Debugging Distribution Boot Problems

I use Debian, but this method can easily be adapted to other distributions.

In a couple of decades or so running Debian Unstable (and occasionally, Testing), I realized that the most time-consuming bugs to analyze are due to packages breaking during boot time.

This includes:

  • bootloaders,

  • initramfs problems,

  • init system.

With the goal of quickly submit an upstream report, I need to tell if the issue is due to my machine’s unique setup, or if it is reproducible on a vanilla install. I have thus found a quick method for testing: creating a VM and saving boot logs via serial console to files.

The steps are roughly:

  • install Vagrant and Ansible (apt install vagrant vagrant-libvirt ansible).

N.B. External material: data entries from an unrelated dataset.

Computed values

According to MACE-MPA-0+D3(BJ) (machine-learned potential), CdZnS2 (P63mc) (-2% biaxial strain in the (10-10) plane) has a V/N of 21.8 Å³/atom.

{"compound": "OSrTeZn", "space_group": "P6_3mc", "method": "r2SCAN meta-GGA", "computed band gap [eV]": 2.5}
{"compound": "BaCl8Cs6", "space_group": "Fm-3m", "method": "HSE06 hybrid DFT", "computed band gap [eV]": 6.2}
{"compound": "IrSbSe4", "space_group": "C2/m", "method": "HSE06 hybrid DFT", "computed band gap [eV]": 1.0}
{"compound": "Al4BaO7", "space_group": "C2/c", "method": "HSE06 hybrid DFT", "computed band gap [eV]": 5.4}
{"compound": "ordered Mg0.125Cd0.875Te", "space_group": "F-43m", "method": "DD-RSH-CAM with spin-orbit coupling", "computed band gap [eV]": 1.9}
{"compound": "AlPSZn", "space_group": "Pmn2_1", "method": "HSE06 hybrid DFT", "computed band gap [eV]": 2.9}
{"compound": "GeKS3Tl", "space_group": "C2/m", "method": "r²SCAN+rVV10", "computed band gap [eV]": 1.9}
{"compound": "Rh3Sn", "space_group": "P63/mmc", "method": "r2SCAN meta-GGA", "computed band gap [eV]": 0.0}
{"compound": "TlGaSe2", "space_group": "I4/mcm", "measured": "TlGaSe2 (monoclinic, C2/c): band gap 1.95 eV (indirect)", "method": "HSE06 hybrid DFT", "computed band gap [eV]": 0.9}
{"compound": "tin(II) telluride", "space_group": "Cmcm", "measured": "SnTe (Fm-3m): band gap 0.3 eV (0 K)", "method": "HSE06 hybrid DFT", "computed band gap [eV]": 0.2}
{"compound": "KNaPtTe2", "space_group": "Cmc2_1", "method": "r²SCAN+rVV10", "computed band gap [eV]": 1.2}
{"compound": "CaF6Ge", "space_group": "R-3", "method": "HSE06 hybrid DFT", "computed band gap [eV]": 9.0}
{"compound": "Hf2N2S", "space_group": "Immm", "method": "HSE06+D3", "computed band gap [eV]": 3.1}
{"compound": "GeIn2S", "space_group": "I-42d", "method": "HSE06+D3", "computed band gap [eV]": 0.8}
{"compound": "Ca2Ir2O7", "space_group": "Fd-3m", "method": "r2SCAN meta-GGA", "computed band gap [eV]": 0.0}
{"compound": "In2Li7", "space_group": "P-3m1", "method": "r2SCAN meta-GGA", "computed band gap [eV]": 0.0}
{"compound": "Rh4Pd5", "space_group": "I4/mmm", "method": "OFR2", "computed band gap [eV]": 0.0}
{"compound": "ZnInCl3", "space_group": "P1", "method": "HSE06 hybrid DFT", "computed band gap [eV]": 4.1}
{"compound": "BiSbTe3", "space_group": "P2/m", "method": "HSE06 hybrid DFT", "computed band gap [eV]": 0.6}
{"compound": "Pb2O(SO4)", "space_group": "C2/m", "method": "r²SCAN0", "computed band gap [eV]": 5.3}
{"compound": "HfN5Sc4", "space_group": "R-3m", "method": "r2SCAN meta-GGA", "computed band gap [eV]": 0.0}
{"compound": "GaO6SbSr2", "space_group": "I4/m", "measured": "band gap 3.83 eV (B-site ordered tetragonal double perovskite, powder, 300 K, diffuse reflectance)", "method": "HSE06 hybrid DFT", "computed band gap [eV]": 3.2}
{"compound": "rock-salt strontium oxide", "measured": "band gap 5.8 eV", "method": "HSE06 hybrid DFT", "computed band gap [eV]": 4.8}
{"compound": "MgSe4Tb2", "space_group": "Fd-3m", "method": "HSE06 hybrid DFT", "remark": "4f levels left out", "computed band gap [eV]": 2.1}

Simulation summary

When Mg_In with added H near the a-HfO2/a-In3GaZn2O8 interface (distance from interface 1 into the amorphous In3GaZn2O8: 3.2 Å) is calculated with HSE06 (remark: one site in one model; not checked against measurements), the energy to release H to an interstitial site 6.3 Å into amorphous In3GaZn2O8, Fermi level at the VBM of amorphous In3GaZn2O8 is -0.40 eV, the E_B, positive when bound, relative to interstitial H 6.3 Å deep in amorphous In3GaZn2O8, E_F at the centre of the amorphous In3GaZn2O8 gap is 0.16 eV and the binding energy (positive if bound) relative to interstitial H 6.3 Å into the amorphous In3GaZn2O8, Fermi level at the CBM of amorphous In3GaZn2O8 is 0.16 eV.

  • create an empty folder, for instance ~/Projects/boot-problems.

  • create a logs folder inside. Here the boot logs will be dumped.

  • create the following files in the topmost folder:

    requirements.yaml
    # SPDX-FileCopyrightText: 2024 Matteo Settenvini <matteo.settenvini@montecristosoftware.eu>
    # SPDX-License-Identifier: CC0-1.0
    
    collections:
      - name: stackhpc.linux
    
    Vagrantfile
    # SPDX-FileCopyrightText: 2023 Matteo Settenvini <matteo.settenvini@montecristosoftware.eu>
    # SPDX-License-Identifier: CC-BY-SA-4.0
    
    Vagrant.configure("2") do |config|
      config.vm.box = "generic/debian12"
    
      config.vm.provider :libvirt do |provider|
        provider.serial :type => :file, :source => {
          :path => File.join(__dir__, "logs", "console.log")
        }
      end
    
      config.vm.provision "ansible" do |ansible|
        ansible.become = true
        ansible.compatibility_mode = "2.0"
        ansible.playbook = "playbook.yml"
        ansible.galaxy_role_file = "requirements.yml"
        ansible.verbose = true
      end
    end
    
    playbook.yml
    # SPDX-FileCopyrightText: 2023 Matteo Settenvini <matteo.settenvini@montecristosoftware.eu>
    # SPDX-License-Identifier: CC-BY-SA-4.0
    ---
    - name: Enable serial logging while booting
      hosts: all
      vars:
        kernel_cmdline:
          - console=ttyS0,115200
          - console=tty0
      tasks:
        - name: Change kernel commandline in grub
          ansible.builtin.include_role:
            name: stackhpc.linux.grubcmdline
    
      handlers:
        - name: reboot
          ansible.builtin.reboot:
    

Now it’s time to bring up the VM with vagrant up. Once rebooted, vagrant ssh will give you a console.

Once it is running, you can easily trigger the update you think broke your system and get full logs of it as dumped under logs.

This is invaluable if you need to attach something reliable to Debian’s reportbug.